A Yankee Takes A Whack At Beaten Biscuits
Welcome to Biscuit Week, a special time set aside to cherish the most buttery and beloved of all quick breads.
I first learned about beaten biscuits from Joy Of Cooking, which is a good way to learn a little bit about a lot of things. According to the 1997 edition, beaten biscuits are the most rare and special biscuits of all: "To win unending gratitude, serve this classic accompaniment for Kentucky or Virginia ham to any homesick Southerner." The reason they are rare is because you have to fold and beat the dough, literally, with a heavy object like a rolling pin or a skillet or an ax handle for anywhere from 30 to 90 minutes. This is how people got biscuits to rise before baking powder and baking soda became standard kitchen ingredients. In the great evolution of biscuits, beaten biscuits are the missing link between hard, crunchy English biscuits and soft, flaky Southern biscuits.
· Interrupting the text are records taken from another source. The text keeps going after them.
Calculated properties

Q: What does r²SCAN give for LaYCu4 [Immm]?
A: The density is 6.88 g/cm³, the energy above competing phases is 11 meV/atom, the cohesive energy is 4.15 eV/atom and the states at Fermi level is 0.53 per eV per atom.

Q: What does r²SCAN give for Cs2CdSnO4 [I-4]?
A: The density is 5.50 g/cm³, the energy above competing phases is 49 meV/atom and the cohesive energy is 3.71 eV/atom.

Q: What does r²SCAN give for ZnP2H4 [I-42d]?
A: The density is 1.90 g/cm³, the energy above competing phases is -7 meV/atom and the cohesive energy is 2.66 eV/atom.

Task: estimate the r2SCAN+rVV10 result for PbGd2I2 [P-3m1].
Answer: density 7.08 g/cm³, energy above competing phases -34 meV/atom and cohesive energy 4.13 eV/atom

Q: What does vdW-DF3-opt2 give for Pb2Cd(BO3)2 [P-3]?
A: The density is 6.12 g/cm³ and the energy above competing phases is 36 meV/atom.

Q: What does r2SCAN+rVV10 give for Pt2Pb3 [P-3m1]?
A: The density is 14.00 g/cm³, the energy above competing phases is 114 meV/atom, the cohesive energy is 4.44 eV/atom and the states at Fermi level is 0.47 per eV per atom.

Task: estimate the PBEsol result for Zr2Rh2Pb [P4/mbm].
Answer: density 10.59 g/cm³ and states at Fermi level 0.40 per eV per atom

Q: What does r2SCAN+D4 give for NbIO6 [P21/c]?
A: The density is 5.28 g/cm³ and the energy above competing phases is 37 meV/atom.

Task: estimate the PBE result for La2Pt2Cd [P4/mbm].
Answer: density 10.34 g/cm³, energy above competing phases -7 meV/atom, cohesive energy 5.05 eV/atom and states at Fermi level 0.73 per eV per atom

Q: What does r²SCAN give for Ca2H3Br [P63/mmc]?
A: The density is 3.01 g/cm³ and the cohesive energy is 3.17 eV/atom.

Q: What does r²SCAN give for Nd3AlTi3O12 [P1]?
A: The density is 5.88 g/cm³ and the energy above competing phases is 50 meV/atom.

Q: What does r²SCAN give for Sm2RhSi2 [C2/m]?
A: The density is 7.39 g/cm³ and the states at Fermi level is 0.422 per eV per atom.

Task: estimate the r2SCAN+rVV10 result for ThSnS4 [I41/a].
Answer: density 5.52 g/cm³, energy above competing phases 85 meV/atom and cohesive energy 5.03 eV/atom

Q: What does r²SCAN give for Tl-1201 (TlSr2CuO5)?
A: The density is 7.11 g/cm³, the cohesive energy is 4.44 eV/atom and the states at Fermi level is 0.32 per eV per atom.

Q: What does r²SCAN give for UPt3Ge [P4mm]?
A: The density is 15.72 g/cm³, the energy above competing phases is -24 meV/atom, the cohesive energy is 6.08 eV/atom and the states at Fermi level is 0.38 per eV per atom.

Task: estimate the r²SCAN result for SrAl3 [Cmcm].
Answer: density 2.92 g/cm³, energy above competing phases 11 meV/atom, cohesive energy 3.41 eV/atom and states at Fermi level 0.34 per eV per atom

Task: estimate the HSE06+D3 result for Hg3UCl12 [P-31m].
Answer: density 4.73 g/cm³ and energy above competing phases 33 meV/atom

Q: What does r2SCAN+rVV10 give for TlCaI3 [Cmcm]?
A: The density is 4.27 g/cm³, the energy above competing phases is 344 meV/atom and the cohesive energy is 2.85 eV/atom.

Task: estimate the r2SCAN+rVV10 result for LiBiO3 [C2/m].
Answer: density 6.89 g/cm³, energy above competing phases 69 meV/atom and cohesive energy 3.87 eV/atom

Task: estimate the r2SCAN+rVV10 result for Hf2Bi [C2/m].
Answer: density 13.38 g/cm³, energy above competing phases 31 meV/atom, cohesive energy 5.52 eV/atom and states at Fermi level 0.38 per eV per atom

Q: What does r²SCAN give for Pr2NiAs2 [P63/mmc]?
A: The density is 7.05 g/cm³, the energy above competing phases is 46 meV/atom and the states at Fermi level is 0.28 per eV per atom.

Task: estimate the r²SCAN result for Ti3Nb2Ge3 [P63/mcm].
Answer: density 6.78 g/cm³, cohesive energy 5.46 eV/atom and states at Fermi level 0.65 per eV per atom

Task: estimate the r2SCAN+rVV10 result for RaBeSe2 [P21/c].
Answer: density 6.05 g/cm³, energy above competing phases 46 meV/atom and cohesive energy 4.29 eV/atom

In the lab, MgSe (phase not stated) shows a density of 4.21 g/cm³ and a cohesive energy of 662 kJ/mol (heats of formation).
Task: estimate the r2SCAN+rVV10 result for NiAs-type magnesium selenide [P63/mmc].
Answer: density 4.21 g/cm³, energy above competing phases 13 meV/atom and cohesive energy 3.72 eV/atom

Task: estimate the r2SCAN+rVV10 result for NdMgSnSb [P4/nmm].
Answer: density 6.41 g/cm³, energy above competing phases 60 meV/atom and states at Fermi level 0.21 per eV per atom

Q: What does r²SCAN give for Li2Ca4O5 [P-3m1]?
A: The density is 3.13 g/cm³, the energy above competing phases is 8 meV/atom and the cohesive energy is 5.21 eV/atom.

Task: estimate the r²SCAN result for HfPd2Au [Pmmn].
Answer: density 14.77 g/cm³, cohesive energy 5.24 eV/atom and states at Fermi level 0.387 per eV per atom

Experiment gives ZrOS (P213) a density of 4.87 g/cm³ (cubic).
Q: What does r²SCAN give for cubic zirconium oxysulfide?
A: The density is 4.94 g/cm³, the energy above competing phases is -31 meV/atom and the cohesive energy is 6.63 eV/atom.

Q: What does r²SCAN give for β-potassium silanide?
A: The density is 1.47 g/cm³, the energy above competing phases is -68 meV/atom and the cohesive energy is 2.69 eV/atom.

Task: estimate the r²SCAN result for BeGa2Se4 [I-4].
Answer: density 4.91 g/cm³, energy above competing phases -8 meV/atom and cohesive energy 3.58 eV/atom

Task: estimate the r2SCAN+rVV10 result for W2TcSn [Fm-3m].
Answer: density 14.77 g/cm³, energy above competing phases 632 meV/atom, cohesive energy 6.11 eV/atom and states at Fermi level 0.86 per eV per atom

Task: estimate the r²SCAN result for LuInI4 [P2/c].
Answer: density 4.87 g/cm³, energy above competing phases 24 meV/atom and cohesive energy 3.16 eV/atom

"Beaten biscuits are symbols of the Old South," the chef Bill Neal wrote in his book Bill Neal's Southern Cooking, "when time and labor weren't luxuries, but a way of life." This is a polite way of saying that prior to the Civil War, beaten biscuits were a regular part of daily life because there were enslaved people to do the beating. The food scholars John and Karen Hess have theorized that the beating technique was, like a lot of Southern foodways, imported from Africa. It's probably not a coincidence that beaten biscuits became less popular among white Southerners after the war, though historian Toni Tipton-Martin notes in her book Jubilee: Recipes From Two Centuries Of African American Cooking that they "held a place of honor in black cookbooks for generations," including the very first recipe in Abby Fisher's 1881 classic What Mrs. Fisher Knows About Old Southern Cooking.
But then in 1877, a Yankee from Vineland, New Jersey named Evelyn L. Edwards invented a dough-kneading machine called a biscuit brake. It worked like a hand-cranked pasta machine: the baker slipped the dough between two rollers over and over until it came out nice and smooth. John Egerton, one of the founders of the Southern Foodways Alliance, wrote nostalgically about his grandmother's biscuit brake in his book Southern Food At Home, On The Road, In History; at the time he was writing, the late 1980s, he said it was still possible to find biscuit brakes in antique stores in the stretch between Kentucky and northern Alabama.
Egerton also quotes this from Eliza Leslie's 1837 cookbook Directions For Cookery In Its Various Branches: "This is the most laborious of cakes, and also the most unwholesome, even when made in the best manner. We do not recommend it; but there is no accounting for tastes."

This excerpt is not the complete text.